» WORK TO COMPLETE: According to the retirement text, why did the author's corporate years bring a "particular exhaustion"? Explain in one to three sentences.

» TEXT:
------------------------
A Year and a Half In: What Retirement Actually Looks Like When You Finally Do It Right
- Debrahn

- 3 days ago
- 3 min read
Everyone has an opinion about retirement.
You'll be bored. You'll miss the structure. You won't know what to do with yourself. You need a plan, a purpose, a five-year goal, and a color-coded calendar, or the whole thing falls apart.
I listened to all of that advice. And then I went home, put on my pajamas, and picked up my crochet hook.

The First Year Nobody Talks About
I spent seventeen years in corporate America. Seventeen years of 7 AM mornings, RFP deadlines, conference calls, and the particular exhaustion that comes from being an introvert who spends her days surrounded by people and agendas and noise.
Before that, I had spent twenty-five years as a wife and mom — homeschooling my children, raising a family, living on a schedule that was full but felt like mine. I could vacation when I wanted. I could decide what the day looked like. There was a freedom in that season that I didn't fully appreciate until I traded it in for a corporate badge and a parking spot.
I learned a tremendous amount in those seventeen years. I genuinely did. But it was never the life I was dreaming about.
So when my youngest finished his last year of high school, I went to work. Seventeen years later, when I finally had permission to think about what came next, I knew two things: I was ready to leave, and I wanted to write.
What I didn't know was that I needed to do nothing first.
The Permission I Gave Myself
I had planned to start writing immediately. That was the dream. Retire on a Friday, open a new document on Monday, and finally tell the stories I'd been carrying around for years.
Instead, I crocheted. I slept past 7 AM. I took my time with my mornings. I went on a cruise. I did exactly what I felt like doing, which was often not very much at all, and I gave myself permission to call that enough.
After seventeen years of having every hour accounted for, I think I needed to remember what it felt like to just breathe.
And something unexpected happened in that quiet. By the time I was ready to sit down and write, I was actually excited to do it. Not obligated. Not checking another box. Genuinely, almost impatiently excited, in a way I hadn't felt about anything in a very long time.
------------------------
» MATERIAL PROVIDED:
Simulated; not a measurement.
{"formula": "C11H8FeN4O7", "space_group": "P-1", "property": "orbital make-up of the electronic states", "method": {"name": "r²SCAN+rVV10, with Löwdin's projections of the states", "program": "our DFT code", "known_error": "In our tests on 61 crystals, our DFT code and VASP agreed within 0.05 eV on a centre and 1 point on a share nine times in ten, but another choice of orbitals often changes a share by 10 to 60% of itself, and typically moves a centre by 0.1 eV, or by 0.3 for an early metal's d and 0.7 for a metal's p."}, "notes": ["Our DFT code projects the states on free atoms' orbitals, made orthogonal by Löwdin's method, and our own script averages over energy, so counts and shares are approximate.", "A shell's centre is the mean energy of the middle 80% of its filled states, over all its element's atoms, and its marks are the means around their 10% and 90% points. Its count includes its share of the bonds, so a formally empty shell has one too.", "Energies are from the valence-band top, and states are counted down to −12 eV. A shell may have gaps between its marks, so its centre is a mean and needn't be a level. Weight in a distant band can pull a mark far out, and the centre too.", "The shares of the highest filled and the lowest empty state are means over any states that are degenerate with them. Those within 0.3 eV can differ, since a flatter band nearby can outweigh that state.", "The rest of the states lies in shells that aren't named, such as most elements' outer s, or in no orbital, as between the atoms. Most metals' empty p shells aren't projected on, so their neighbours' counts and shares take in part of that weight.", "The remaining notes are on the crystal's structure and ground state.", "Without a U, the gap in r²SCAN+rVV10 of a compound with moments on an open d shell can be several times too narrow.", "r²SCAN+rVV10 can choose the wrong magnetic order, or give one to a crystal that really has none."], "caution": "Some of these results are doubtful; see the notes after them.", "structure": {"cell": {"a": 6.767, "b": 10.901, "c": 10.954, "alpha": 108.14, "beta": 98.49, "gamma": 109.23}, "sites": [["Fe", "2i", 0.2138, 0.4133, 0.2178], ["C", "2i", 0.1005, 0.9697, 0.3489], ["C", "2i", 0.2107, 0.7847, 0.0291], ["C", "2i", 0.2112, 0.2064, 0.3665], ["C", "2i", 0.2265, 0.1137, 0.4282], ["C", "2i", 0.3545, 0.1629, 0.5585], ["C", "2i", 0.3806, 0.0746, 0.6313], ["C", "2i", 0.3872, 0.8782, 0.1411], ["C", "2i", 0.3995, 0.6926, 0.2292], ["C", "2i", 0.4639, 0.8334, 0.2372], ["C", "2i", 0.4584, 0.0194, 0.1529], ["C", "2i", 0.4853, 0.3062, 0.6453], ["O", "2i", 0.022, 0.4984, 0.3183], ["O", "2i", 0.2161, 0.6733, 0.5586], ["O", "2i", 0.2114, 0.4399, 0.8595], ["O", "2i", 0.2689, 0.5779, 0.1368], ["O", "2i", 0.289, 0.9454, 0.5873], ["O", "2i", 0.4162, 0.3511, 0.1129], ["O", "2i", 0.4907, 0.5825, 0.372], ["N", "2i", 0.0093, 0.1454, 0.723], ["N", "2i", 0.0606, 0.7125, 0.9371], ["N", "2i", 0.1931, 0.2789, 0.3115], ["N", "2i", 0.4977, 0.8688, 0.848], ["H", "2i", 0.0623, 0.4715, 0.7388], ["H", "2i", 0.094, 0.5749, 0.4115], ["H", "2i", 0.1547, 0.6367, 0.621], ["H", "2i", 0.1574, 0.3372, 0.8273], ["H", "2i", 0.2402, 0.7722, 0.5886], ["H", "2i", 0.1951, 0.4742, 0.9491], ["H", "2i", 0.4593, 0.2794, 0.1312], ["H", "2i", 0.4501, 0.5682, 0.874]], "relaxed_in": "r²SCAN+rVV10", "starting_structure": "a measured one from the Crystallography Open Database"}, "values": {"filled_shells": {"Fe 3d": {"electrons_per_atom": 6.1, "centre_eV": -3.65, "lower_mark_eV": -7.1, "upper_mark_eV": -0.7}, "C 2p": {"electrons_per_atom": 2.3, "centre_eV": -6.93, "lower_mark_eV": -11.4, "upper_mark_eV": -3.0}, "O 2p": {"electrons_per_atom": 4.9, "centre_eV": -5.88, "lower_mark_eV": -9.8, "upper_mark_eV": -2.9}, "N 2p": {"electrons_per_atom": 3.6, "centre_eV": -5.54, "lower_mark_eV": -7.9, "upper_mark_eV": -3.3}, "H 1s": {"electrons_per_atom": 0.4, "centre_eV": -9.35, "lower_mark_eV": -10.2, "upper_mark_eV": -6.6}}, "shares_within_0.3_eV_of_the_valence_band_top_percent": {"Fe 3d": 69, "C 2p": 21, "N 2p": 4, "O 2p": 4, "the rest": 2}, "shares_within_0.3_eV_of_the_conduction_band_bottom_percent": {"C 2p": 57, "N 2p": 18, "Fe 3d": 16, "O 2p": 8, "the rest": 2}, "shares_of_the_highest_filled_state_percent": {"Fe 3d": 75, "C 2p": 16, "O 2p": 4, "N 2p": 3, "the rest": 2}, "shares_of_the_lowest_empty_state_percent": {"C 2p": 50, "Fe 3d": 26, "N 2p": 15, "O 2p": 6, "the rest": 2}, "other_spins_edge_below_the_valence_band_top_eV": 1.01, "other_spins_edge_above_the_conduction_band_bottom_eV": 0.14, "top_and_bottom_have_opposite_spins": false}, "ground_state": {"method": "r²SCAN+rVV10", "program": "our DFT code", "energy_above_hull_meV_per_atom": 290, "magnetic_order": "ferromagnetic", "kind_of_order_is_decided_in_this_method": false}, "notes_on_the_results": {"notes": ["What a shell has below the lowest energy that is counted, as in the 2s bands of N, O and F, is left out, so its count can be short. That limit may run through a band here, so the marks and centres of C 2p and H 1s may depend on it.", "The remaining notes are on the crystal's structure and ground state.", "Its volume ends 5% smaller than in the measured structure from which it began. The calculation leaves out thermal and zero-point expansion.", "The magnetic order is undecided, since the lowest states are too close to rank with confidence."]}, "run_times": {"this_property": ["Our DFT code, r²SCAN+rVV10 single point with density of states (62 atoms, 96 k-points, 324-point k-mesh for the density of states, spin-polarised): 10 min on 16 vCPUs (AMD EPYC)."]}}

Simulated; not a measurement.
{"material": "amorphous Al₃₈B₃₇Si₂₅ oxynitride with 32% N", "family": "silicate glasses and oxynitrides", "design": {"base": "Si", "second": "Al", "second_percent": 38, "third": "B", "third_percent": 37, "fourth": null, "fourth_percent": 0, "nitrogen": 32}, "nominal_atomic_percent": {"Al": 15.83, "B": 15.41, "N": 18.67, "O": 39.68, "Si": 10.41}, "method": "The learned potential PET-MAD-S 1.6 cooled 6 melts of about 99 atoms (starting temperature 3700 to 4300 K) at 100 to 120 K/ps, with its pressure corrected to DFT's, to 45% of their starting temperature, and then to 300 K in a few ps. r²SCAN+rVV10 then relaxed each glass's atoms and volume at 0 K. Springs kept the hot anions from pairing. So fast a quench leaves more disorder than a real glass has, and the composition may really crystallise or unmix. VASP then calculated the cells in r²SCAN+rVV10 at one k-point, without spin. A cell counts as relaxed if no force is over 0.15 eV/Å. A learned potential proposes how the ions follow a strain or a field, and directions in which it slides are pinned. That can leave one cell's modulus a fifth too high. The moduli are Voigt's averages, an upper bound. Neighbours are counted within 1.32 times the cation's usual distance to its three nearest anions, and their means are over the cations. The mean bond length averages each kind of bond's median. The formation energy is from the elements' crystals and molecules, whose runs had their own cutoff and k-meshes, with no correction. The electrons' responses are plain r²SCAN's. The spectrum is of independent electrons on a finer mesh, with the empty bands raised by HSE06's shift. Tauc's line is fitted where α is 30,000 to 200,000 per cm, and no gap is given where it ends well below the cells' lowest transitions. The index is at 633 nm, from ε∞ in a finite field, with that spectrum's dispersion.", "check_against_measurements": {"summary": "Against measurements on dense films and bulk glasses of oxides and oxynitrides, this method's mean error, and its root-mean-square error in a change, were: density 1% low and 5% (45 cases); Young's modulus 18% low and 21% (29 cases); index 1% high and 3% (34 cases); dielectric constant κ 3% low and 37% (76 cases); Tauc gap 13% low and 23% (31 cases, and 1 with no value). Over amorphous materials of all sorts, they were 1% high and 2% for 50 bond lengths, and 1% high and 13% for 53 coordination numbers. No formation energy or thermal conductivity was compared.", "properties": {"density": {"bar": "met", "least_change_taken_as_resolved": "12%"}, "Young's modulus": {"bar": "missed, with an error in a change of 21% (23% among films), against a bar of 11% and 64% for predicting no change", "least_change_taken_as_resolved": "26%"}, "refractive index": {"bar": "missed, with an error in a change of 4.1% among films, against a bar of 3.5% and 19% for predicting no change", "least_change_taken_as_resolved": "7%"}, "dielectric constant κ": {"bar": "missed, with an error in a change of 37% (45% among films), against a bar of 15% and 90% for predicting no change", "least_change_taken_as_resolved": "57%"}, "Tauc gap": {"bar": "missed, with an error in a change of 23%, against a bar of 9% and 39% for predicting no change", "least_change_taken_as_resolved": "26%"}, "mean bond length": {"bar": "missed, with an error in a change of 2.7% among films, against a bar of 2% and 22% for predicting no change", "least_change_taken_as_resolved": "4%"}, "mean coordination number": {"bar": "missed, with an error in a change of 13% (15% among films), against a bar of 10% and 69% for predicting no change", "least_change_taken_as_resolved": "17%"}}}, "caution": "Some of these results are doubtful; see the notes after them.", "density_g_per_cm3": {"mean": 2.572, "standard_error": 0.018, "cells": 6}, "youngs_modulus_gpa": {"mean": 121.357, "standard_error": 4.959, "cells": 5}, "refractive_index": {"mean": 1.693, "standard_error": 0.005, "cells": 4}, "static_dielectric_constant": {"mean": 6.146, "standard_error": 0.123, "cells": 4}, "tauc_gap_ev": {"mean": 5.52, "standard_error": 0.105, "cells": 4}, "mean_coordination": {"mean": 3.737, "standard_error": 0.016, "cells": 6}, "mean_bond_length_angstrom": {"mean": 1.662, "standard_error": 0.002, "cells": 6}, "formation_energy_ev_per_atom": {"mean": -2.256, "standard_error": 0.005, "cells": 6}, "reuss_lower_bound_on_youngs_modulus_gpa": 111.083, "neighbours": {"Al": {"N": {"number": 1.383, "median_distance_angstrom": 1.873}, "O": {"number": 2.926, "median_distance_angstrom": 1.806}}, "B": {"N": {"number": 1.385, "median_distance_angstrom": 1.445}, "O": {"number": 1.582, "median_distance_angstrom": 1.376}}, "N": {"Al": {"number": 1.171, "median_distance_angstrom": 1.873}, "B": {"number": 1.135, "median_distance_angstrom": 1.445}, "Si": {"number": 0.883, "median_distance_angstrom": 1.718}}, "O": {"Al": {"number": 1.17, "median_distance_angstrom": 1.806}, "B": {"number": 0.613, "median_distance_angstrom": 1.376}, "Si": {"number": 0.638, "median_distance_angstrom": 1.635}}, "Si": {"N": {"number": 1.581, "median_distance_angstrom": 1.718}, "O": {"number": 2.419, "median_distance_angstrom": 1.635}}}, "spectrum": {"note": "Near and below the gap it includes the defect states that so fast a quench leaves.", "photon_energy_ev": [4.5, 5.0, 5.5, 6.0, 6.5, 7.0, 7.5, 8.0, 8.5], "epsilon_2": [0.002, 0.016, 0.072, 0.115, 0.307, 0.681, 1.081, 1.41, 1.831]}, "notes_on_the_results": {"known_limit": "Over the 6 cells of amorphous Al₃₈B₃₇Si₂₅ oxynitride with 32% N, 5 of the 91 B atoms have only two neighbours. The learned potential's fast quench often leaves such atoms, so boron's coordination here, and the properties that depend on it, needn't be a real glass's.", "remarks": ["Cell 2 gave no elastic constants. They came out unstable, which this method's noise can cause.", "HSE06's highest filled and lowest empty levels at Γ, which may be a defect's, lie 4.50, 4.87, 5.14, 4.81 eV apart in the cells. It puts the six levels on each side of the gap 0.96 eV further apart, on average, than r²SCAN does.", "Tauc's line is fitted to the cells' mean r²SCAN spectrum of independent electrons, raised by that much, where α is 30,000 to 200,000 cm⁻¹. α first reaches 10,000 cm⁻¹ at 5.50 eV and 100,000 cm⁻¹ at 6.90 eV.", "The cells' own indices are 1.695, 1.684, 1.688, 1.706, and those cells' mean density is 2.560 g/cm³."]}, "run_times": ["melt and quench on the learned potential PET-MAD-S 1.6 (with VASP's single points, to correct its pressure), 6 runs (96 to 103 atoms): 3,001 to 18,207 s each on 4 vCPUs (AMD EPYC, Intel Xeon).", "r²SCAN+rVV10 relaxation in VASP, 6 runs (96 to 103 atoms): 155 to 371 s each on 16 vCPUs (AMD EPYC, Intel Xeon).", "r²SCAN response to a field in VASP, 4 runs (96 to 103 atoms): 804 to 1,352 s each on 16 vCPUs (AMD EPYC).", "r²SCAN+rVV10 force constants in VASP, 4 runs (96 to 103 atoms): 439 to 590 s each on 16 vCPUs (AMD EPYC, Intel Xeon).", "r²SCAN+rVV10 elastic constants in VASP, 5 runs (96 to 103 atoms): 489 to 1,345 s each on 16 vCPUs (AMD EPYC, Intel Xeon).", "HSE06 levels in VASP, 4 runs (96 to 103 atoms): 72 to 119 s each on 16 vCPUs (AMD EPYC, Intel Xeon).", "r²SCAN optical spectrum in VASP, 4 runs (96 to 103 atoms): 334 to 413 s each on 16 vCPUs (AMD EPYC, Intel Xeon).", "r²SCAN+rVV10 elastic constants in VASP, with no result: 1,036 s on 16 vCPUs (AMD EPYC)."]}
------------------------
» WRITTEN SOLUTION: The exhaustion came from being an introvert whose days were spent surrounded by people, agendas and noise.